WORK TASK = Report each line of the data that contains the string "spin".

━━ DATA FOR PROCESSING

Computed values

Crystal; Space group; Case; Functional; Remark; Result; experimental value
HgB2CGe; #31; -; rev-vdW-DF2; -; density of states within about 0.2 eV of the Fermi energy 0.232 states/eV per atom; -
CaSrC2O6; #26; (001)-plane biaxial strain: +2.25%; PBEsol; doubtful; hole conductivity effective mass (directional harmonic mean) 3.658 mₑ; -
Fe-Pd compound FePd; #166; -; PBEsol; -; "density of states within about 0.2 eV of the Fermi energy 0.920 states/eV per atom; average Fermi velocity 3.674 10⁵ m/s; spin polarisation in the vicinity of the Fermi level -68.58 %; maximum local spin moment 2.884 μB"; FePd (CuAuI type, P4/mmm): ordered moment = 2.85 μB (for Fe)
3C-SiC; F-43m; -; MEAM (force field); -; relative energy E_rel (reference: R3m structure) -4.48 meV/atom; -
tantalum tungsten nitride TaWN2; #156; (0001)-plane biaxial strain: +3%; PBE; -; "density of states within about 0.2 eV of the Fermi energy 0.663 states/eV per atom; average Fermi velocity 3.125 10⁵ m/s; strain energy per atom 16.96 meV/atom; avg. in-plane stress (+ = tension) 6.819 GPa"; -
Mo-Al compound Mo3Al8; #12; under uniaxial strain of -3% in the [010] direction; SevenNet-0 (machine-learned potential); doubtful: it relaxed to a cell whose proportions differ from the given one's by over 8%; mean atomic volume 15.2 Å³ per atom; -
Pt2Ti2SiGe; #115; uniaxially strained by -3.6% along [100], zero transverse strain; GW (G0W0 from PBEsol); -; theoretical VBM–CBM gap 1.11 eV; -
Cr3Mn3Pt2; P-6m2; -; PBEsol; -; "theoretical density 12.43 g/cm³; ⟨d_NN⟩ 2.427 Å; unit-cell parameter a 5.213 Å; lattice constant c 4.037 Å; average nearest-neighbor distance at the 12-coordinate Cr site 2.550 Å"; -
Sr2ZrSnO6; I4/m; -1% biaxial strain in the (110) plane; PBEsol; -; "lattice constant c 8.161 Å; theoretical density 6.027 g/cm³; ⟨d_NN⟩ 2.152 Å; shortest center-to-vertex distance in the Sr coordination polyhedron 2.581 Å; maximum distance from Sr to its first-shell neighbors 2.850 Å; out-of-plane strain normal to (110) 0.609 %"; -
ZnGeN2; #160; under uniaxial strain of -2% in the [0001] direction; PBEsol; -; mean atomic volume 11.4 Å³ per atom; unstrained ZnGeN2 (Pna21): volume = 11.40 Å³/atom (diffraction)
HgCdSSe; #156; under uniaxial strain of +0.8% in the [0001] direction; PBEsol; without LO-TO splitting; highest-frequency Γ mode without LO–TO splitting 254 cm^-1; -
Ga-Bi compound GaBi; #216; in the GaSb lattice; LDA; -; bulk modulus 72 GPa; -
SiGe7; P-43m; -; PBEsol; -; "unit-cell parameter a 5.652 Å; theoretical density 4.934 g/cm³; ⟨d_NN⟩ 2.433 Å"; -
ordered Zn0.75Hg0.25Te; #38; chemically ordered, Ima2; PW91; doubtful: it includes the strain energy of another functional's geometry; ΔH_f -0.38 eV per atom; -
niobium tungsten sulfide NbWS4; #8; (100)-plane biaxial strain: -1.2%; PBEsol; -; density of states within about 0.2 eV of the Fermi energy 0.464 states/eV per atom; -
MnCuGa2; P4/mmm; -; PET-OMat-S (machine-learned potential); -; "elastic modulus C44 47.85 GPa; polycrystalline Poisson's ratio ν (Hill average) 0.317; polycrystalline longitudinal elastic wave velocity v_l 4.677 km s⁻¹; transverse wave speed c_T in a polycrystalline solid 2.420 km s⁻¹; Debye temperature from elastic constants 338.5 K"; -
GaAlSe3; R-3; -; PBE; -; mean atomic volume 21.7 Å³ per atom; -
ScAg2; I4/mmm; -; PBE; -; "density of states within about 0.2 eV of the Fermi energy 0.414 states/eV per atom; average Fermi velocity 5.064 10⁵ m/s"; -
strontium copper oxide SrCu2O3; #65; -; PBEsol; -; density of states within about 0.2 eV of the Fermi energy 0.312 states/eV per atom; -
tantalum niobium selenide TaNbSe5; #107; under an applied pressure of 2 GPa; PBEsol; -; density of states within about 0.2 eV of the Fermi energy 0.495 states/eV per atom; -
Sc8AlInN10; R-3m; -; PET-OMAD-S (machine-learned potential); -; mean atomic volume 11.0 Å³ per atom; -
SnTiSe2Te2; -; free-standing 2D crystal; r2SCAN; doubtful; WF 5.11 eV; -
Al2NP; #160; -; PBE; -; mean atomic volume 15.3 Å³ per atom; -
strontium iron niobium oxide Sr4FeNbO8; #65; -; PBE+U; -; "unit-cell parameter a 5.655 Å; lattice parameter b 12.76 Å; lattice constant c 5.650 Å"; -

We ran rSCAN on a sheet of SnSe (remark: without LO-TO splitting) and found that its highest zone-center phonon is 236 cm⁻¹.
We ran r²SCAN+rVV10 on Sn$_{4}$S$_{4}$Se$_{3}$Te (space group Pm) and found that its mean distance from the Sn site to its 6 nearest neighbours is 2.676 Å.
When AlBAsSb (space group R3m) ((0001)-plane biaxial strain: +0.75%) is calculated with DFT (r2SCAN), the strain normal to the (0001) plane is -0.337 %.
We ran vdW-DF on In$_{4}$P$_{2}$AsSb (space group Cm) and found that its volume is 31.5 Å³ per atom.
We ran LDA (VWN) on NbWS$_{2}$Se$_{2}$ (space group P$\bar{6}$m2) (+2% biaxial strain in (0001), no Poisson relaxation) and found that its density of states within about 0.2 eV of the Fermi level is 0.510 states/eV per atom.
We ran PBE+D3(BJ) on trigonal Te (space group P3$_{1}$21) ([1$\bar{1}$00] axis strained uniaxially by -1%) and found that its volume is 31.8 Å³ per atom. Measurements on unstrained Te (P3121) find a volume of 34.00 Å³/atom (diffraction).
We ran MACE-MPA-0 (machine-learned potential) on Mg$_{2}$TiGeO$_{6}$ (space group R3) ((0001)-plane biaxial strain: +1.6%) and found that its volume is 10.6 Å³ per atom.
We ran DFT-PBEsol on Fe$_{5}$Ni (space group Cmmm) ([100] axis strained uniaxially by -0.5%) and found that its lattice constant a is 2.798 Å, its lattice constant b is 3.929 Å, its lattice constant c is 11.81 Å, its density is 8.639 g/cm³, its mean distance to the nearest neighbour is 2.410 Å and its shortest distance from Ni to its first shell of neighbours is 2.408 Å.
When bcc Au is calculated with DFT-PBE, the density is 18.14 g/cm³ and the lattice constant a is 3.304 Å. Experimentally, Au (native gold, Fm-3m) has a density of 19.3 g/cm³.
When Sc2V2GeSi (space group P4mm) (+1% uniaxial strain along [100]) is calculated with DFT-PBE, the calculated band gap is 0.00 eV.
When Co3Ti2Si4 (space group P-3m1) is calculated with DFT (LDA) (remark: doubtful: it includes the strain energy of another functional's geometry), the formation energy is -0.51 eV per atom.
When RbCuTiN$_{2}$ (space group P$\bar{4}$m2) (uniaxial strain ∥ [100]: +3%, transverse dimensions constant) is calculated with DFT (r2SCAN), the electron effective mass is 0.44 electron masses.
We ran GFN1-xTB (tight binding) on CoNi$_{4}$Si$_{10}$ (space group I4/m) ((001)-plane biaxial strain: +2%) and found that its volume is 15.0 Å³ per atom.
We ran SevenNet-0 (machine-learned potential) on PbB2GeO6 (space group R-3) (-1.5% biaxial strain in the (0001) plane) and found that its energy relative to the unstrained cell is 3.585 meV/atom and its mean in-plane stress, positive in tension is -3.314 GPa.
When Co$_{3}$Pd (space group C2/m) is calculated with MACE-MPA-0 (machine-learned potential), the lowest optical phonon at the zone centre (negative if imaginary) is 69.33 cm⁻¹.
When AgGaSeS (space group I2$_{1}$2$_{1}$2$_{1}$) ((001)-plane biaxial strain: -2%) is calculated with DFT (LDA), the volume is 21.7 Å³ per atom.
We ran PBE+D3(BJ) on TaMoS$_{2}$Se$_{2}$ (space group P$\bar{6}$m2) and found that its density of states within about 0.2 eV of the Fermi level is 0.449 states/eV per atom, its shear modulus (Hill average) is 35.48 GPa, its Young's modulus (Hill average) is 87.95 GPa, its elastic constant C11 is 192.4 GPa, its elastic constant C12 is 50.00 GPa and its elastic constant C13 is 10.80 GPa.
We ran DFT-PBEsol on Fe2Co3Pt3 (space group P4mm) (-1% uniaxial strain along [100]) and found that its volume is 12.5 Å³ per atom.
We ran rigid-ion Morse (force field) on corundum (Al$_{2}$O$_{3}$) (6 GPa) and found that its volume is 8.2 Å³ per atom. As measured, Al2O3 (R-3c) at ambient pressure has a volume of 8.49 Å³/atom (298 K, diffraction).
When wurtzite AlN (space group P63mc) (-2.4% uniaxial strain along [11-20]) is calculated with DFT-PBEsol, the lowest optical phonon at the zone centre (negative if imaginary) is 227.3 cm⁻¹ and the mean electronic relative permittivity is 4.551. As measured, unstrained AlN (P63mc) has an electronic permittivity of 4.6.
We ran DFT-PBE on CsO (space group Immm) and found that its volume is 27.4 Å³ per atom. Experimentally, it has a volume of 26.11 Å³/atom (diffraction).
When Sr$_{3}$NbTi$_{2}$O$_{9}$ (space group P4/mmm) ((001)-plane biaxial strain: -4.5%) is calculated with DFT-PBE, the lattice constant a is 3.808 Å, the lattice constant c is 12.33 Å, the density is 5.531 g/cm³, the mean distance to the nearest neighbour is 2.087 Å, the shortest distance from Nb to its first shell of neighbours is 1.904 Å and the longest distance from Nb to its first shell of neighbours is 2.058 Å.
We ran PBE+D3(BJ) on ReSSe (space group P6$_{3}$mc) and found that its elastic constant C33 is 66.79 GPa and its elastic constant C44 is 20.41 GPa.
When K$_{6}$ZnS$_{4}$ (space group P6$_{3}$mc) (uniaxial strain ∥ [11$\bar{2}$0]: +1.5%, transverse dimensions constant) is calculated with DFT-PBE (remark: doubtful), the hole mass (harmonic mean over directions) is 1.343 m_e.
When InAl$_{5}$Sb$_{6}$ (space group Cm) is calculated with HSE06@PBE, the calculated smallest direct gap is 1.298 eV.
We ran DFT-PBE on YAlO3 (space group R32) (at 2 GPa) and found that its volume is 11.5 Å³ per atom. In the lab, YAlO3 (P63/mmc) at ambient pressure shows a volume of 12.34 Å³/atom (diffraction).
When Pb$_{3}$MgS$_{4}$ (space group R$\bar{3}$m) is calculated with DFT-PBEsol, the formation energy is -0.74 eV per atom.
When BaAl$_{2}$HfO$_{6}$ (space group R32) is calculated with DFT (LDA), the electron effective mass is 0.52 electron masses.
When RbMg3NiF9 (space group P-6c2) is calculated with DFT (r2SCAN), the largest spin moment on one atom is 1.780 μB.
When MgCdHgSe$_{3}$ (space group P3m1) is calculated with DFT-PBE, the calculated band gap is 0.31 eV.
We ran DFT-PBE on NbWV$_{2}$O$_{8}$ (space group P2/m) ([100] axis strained uniaxially by -1%) and found that its volume is 11.0 Å³ per atom.
When TiO$_{2}$ (space group P3$_{2}$21) ([1$\bar{1}$00] axis strained uniaxially by +0.8%) is calculated with GFN1-xTB (tight binding), the calculated smallest direct gap is 3.194 eV. In experiments on unstrained TiO2 (anatase, I41/amd), the smallest direct gap is 3.5 eV.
AM05 run on MgCd2Zn5O8 [#6], neutral Cd vacancy (V_Cd) (site 1 of 2), periodic cell with 32 atoms finished: computed widest gap near the Fermi level = 0.666 eV, computed gap between filled and empty levels = 0.000 eV
r2SCAN run on HfTaC2 [#166], W substituting for Ta (W_Ta), 1/7 substitution finished: density of states within about 0.4 eV of the Fermi level = 0.268 states/eV per atom
r2SCAN run on BaSr2Pd2 [Cmc21], (100) surface, 4.5 Å film finished: mean distance to the nearest neighbour = 3.084 Å, distance between the film's outermost nuclei = 3.735 Å, shortest distance between two atoms = 3.022 Å
HSE06 run on Ga3BNAs3 [#8], (010)-oriented surface, 3.7 Å thick film finished: computed band gap = 2.55 eV
HSE06 run on BaSr2CrF8 [P-1], (110) surface, 3.5 Å film finished: largest spin moment on one atom = 3.279 μB
PBEsol run on MgSc4AgZn2 [#166] finished: density of states within about 0.2 eV of the Fermi level = 0.885 states/eV per atom, shear modulus (Hill average) = 36.82 GPa, Young's modulus (Hill average) = 94.89 GPa, elastic constant C11 = 137.9 GPa, elastic constant C12 = 50.26 GPa, elastic constant C13 = 36.52 GPa
r2SCAN run on VCo2Ga3 [#123], (110)-oriented surface, 7.9 Å thick film finished: computed band gap = 0.00 eV
HSE06 run on Rb2KAs [#194], (11-20)-oriented surface, 14.6 Å thick film finished: mean distance to the nearest neighbour = 3.435 Å, distance between the film's outermost nuclei = 12.22 Å, shortest distance between two atoms = 3.204 Å
BEEF-vdW run on NaGeP [P3m1], neutral Ge-on-P antisite, 72-atom cell, from the pure elements (remark: doubtful: it includes the strain energy of another functional's geometry) finished: defect formation energy = 1.31 eV
r2SCAN run on HfTaSi, (100) film, about 11 Å thick (on the ordered crystal's own axes), with Mo for the outermost Ta finished: work function = 4.20 eV
LDA run on Mg2GaSbN4 [Pmn21], Au substituting for Mg, 1 in 8 finished: net spin moment of the cell = 0.997 μB, largest spin moment on one atom = 0.295 μB
HSE06 run on YGaN2 [P3m1], (11-20) surface, 7.0 Å film finished: ionization energy = 4.22 eV
r2SCAN+D3(BJ) run on LiScI4 [#12], 2D sheet, layer count 1 finished: cleavage energy = 0.20 J/m2
LDA (VWN) run on RuRh2Pd [#123], (110)-oriented surface, 7.6 Å thick film finished: computed band gap = 0.00 eV
LDA run on WRuNi2 [#123] finished: density of states within about 0.4 eV of the Fermi level = 0.761 states/eV per atom
PBEsol run on Ba2AuP, (110)-cut slab, ~8 Å thick, indexed on the ordered crystal's axes (remark: doubtful) finished: height between the outermost atoms = 5.444 Å
EV93 run on CoPd5As [#123], neutral Pd vacancy (V_Pd) (12-fold site), periodic cell with 28 atoms finished: density of states within about 0.4 eV of the Fermi level = 0.655 states/eV per atom, spin polarisation near the Fermi level = -8.61 %, net spin moment of the cell = 0.279 μB, largest spin moment on one atom = 2.286 μB
LDA run on ZrSSe [Pmn21], sheet, 1 layer finished: hole mass (harmonic mean over directions) = 0.178 m_e
PBEsol run on SrMnSb2 [#129], (100)-oriented surface, 4.4 Å thick film (remark: not the ground state) finished: work function = 3.95 eV
PBEsol run on Sc4SbTe3S [#8] finished: volume = 24.8 Å³/atom
r2SCAN run on Sc4GaGeC2 [#187], (11-20)-oriented surface, 6.5 Å thick film finished: surface energy = 1.39 J/m2
r2SCAN run on cristobalite-type germanium dioxide [#92], Na substituting for Ge (Na_Ge), 1/8 substitution finished: mean distance from the doped site to its 4 nearest neighbours = 2.357 Å, change in volume per atom = -1.008 %
PET-MAD-S 1.6 (machine-learned potential) run on AuCuSn2 [#1], Ga substituting for Sn (Ga_Sn) (site 3 of 6), 1/12 substitution (remark: doubtful) finished: substitution energy = -0.04 eV
r2SCAN+rVV10 run on BaSc4Al5 [#123] finished: density of states within about 0.2 eV of the Fermi level = 0.500 states/eV per atom
r2SCAN+D3(BJ)-ATM run on stannite Cu2ZnSiTe4 [#121], Ru substituting for Zn (Ru_Zn), 1/5 substitution (remark: doubtful) finished: substitution energy = 2.12 eV
r2SCAN+D3(BJ) run on ordered WS1.5Te0.5 [#12], 2D sheet, layer count 1 finished: mean distance to the nearest neighbour = 2.454 Å, height between the outermost atoms = 3.496 Å, lattice constant a = 3.260 Å, lattice constant b = 5.608 Å
PBEsol run on Sr4Ag [R-3m], Pd substituting for Ag, 1 in 7 finished: substitution energy = -1.03 eV
MVS run on Sc2Pd2Ge3 [#63], (110)-oriented surface, 7.8 Å thick film finished: density of states within about 0.2 eV of the Fermi level = 0.553 states/eV per atom
LDA run on Nb4MnFe3 [#229] finished: net moment = 0.34 μB/atom
PBEsol run on silicon carbide (SiC) [#156], Ir substituting for Si (Ir_Si) (site 5 of 5), 1/20 substitution finished: substitution energy = 4.46 eV
r2SCAN+rVV10 run on La8IrPt5 [I-4] finished: density of states within about 0.4 eV of the Fermi level = 0.847 states/eV per atom
r2SCAN run on HfFeCo4 [F-43m] finished: density of states within about 0.4 eV of the Fermi level = 0.915 states/eV per atom, spin polarisation near the Fermi level = -56.56 %, largest spin moment on one atom = 3.089 μB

━━━━

REPLY =
Fe-Pd compound FePd; #166; -; PBEsol; -; "density of states within about 0.2 eV of the Fermi energy 0.920 states/eV per atom; average Fermi velocity 3.674 10⁵ m/s; spin polarisation in the vicinity of the Fermi level -68.58 %; maximum local spin moment 2.884 μB"; FePd (CuAuI type, P4/mmm): ordered moment = 2.85 μB (for Fe)
When RbMg3NiF9 (space group P-6c2) is calculated with DFT (r2SCAN), the largest spin moment on one atom is 1.780 μB.
HSE06 run on BaSr2CrF8 [P-1], (110) surface, 3.5 Å film finished: largest spin moment on one atom = 3.279 μB
LDA run on Mg2GaSbN4 [Pmn21], Au substituting for Mg, 1 in 8 finished: net spin moment of the cell = 0.997 μB, largest spin moment on one atom = 0.295 μB
EV93 run on CoPd5As [#123], neutral Pd vacancy (V_Pd) (12-fold site), periodic cell with 28 atoms finished: density of states within about 0.4 eV of the Fermi level = 0.655 states/eV per atom, spin polarisation near the Fermi level = -8.61 %, net spin moment of the cell = 0.279 μB, largest spin moment on one atom = 2.286 μB
r2SCAN run on HfFeCo4 [F-43m] finished: density of states within about 0.4 eV of the Fermi level = 0.915 states/eV per atom, spin polarisation near the Fermi level = -56.56 %, largest spin moment on one atom = 3.089 μB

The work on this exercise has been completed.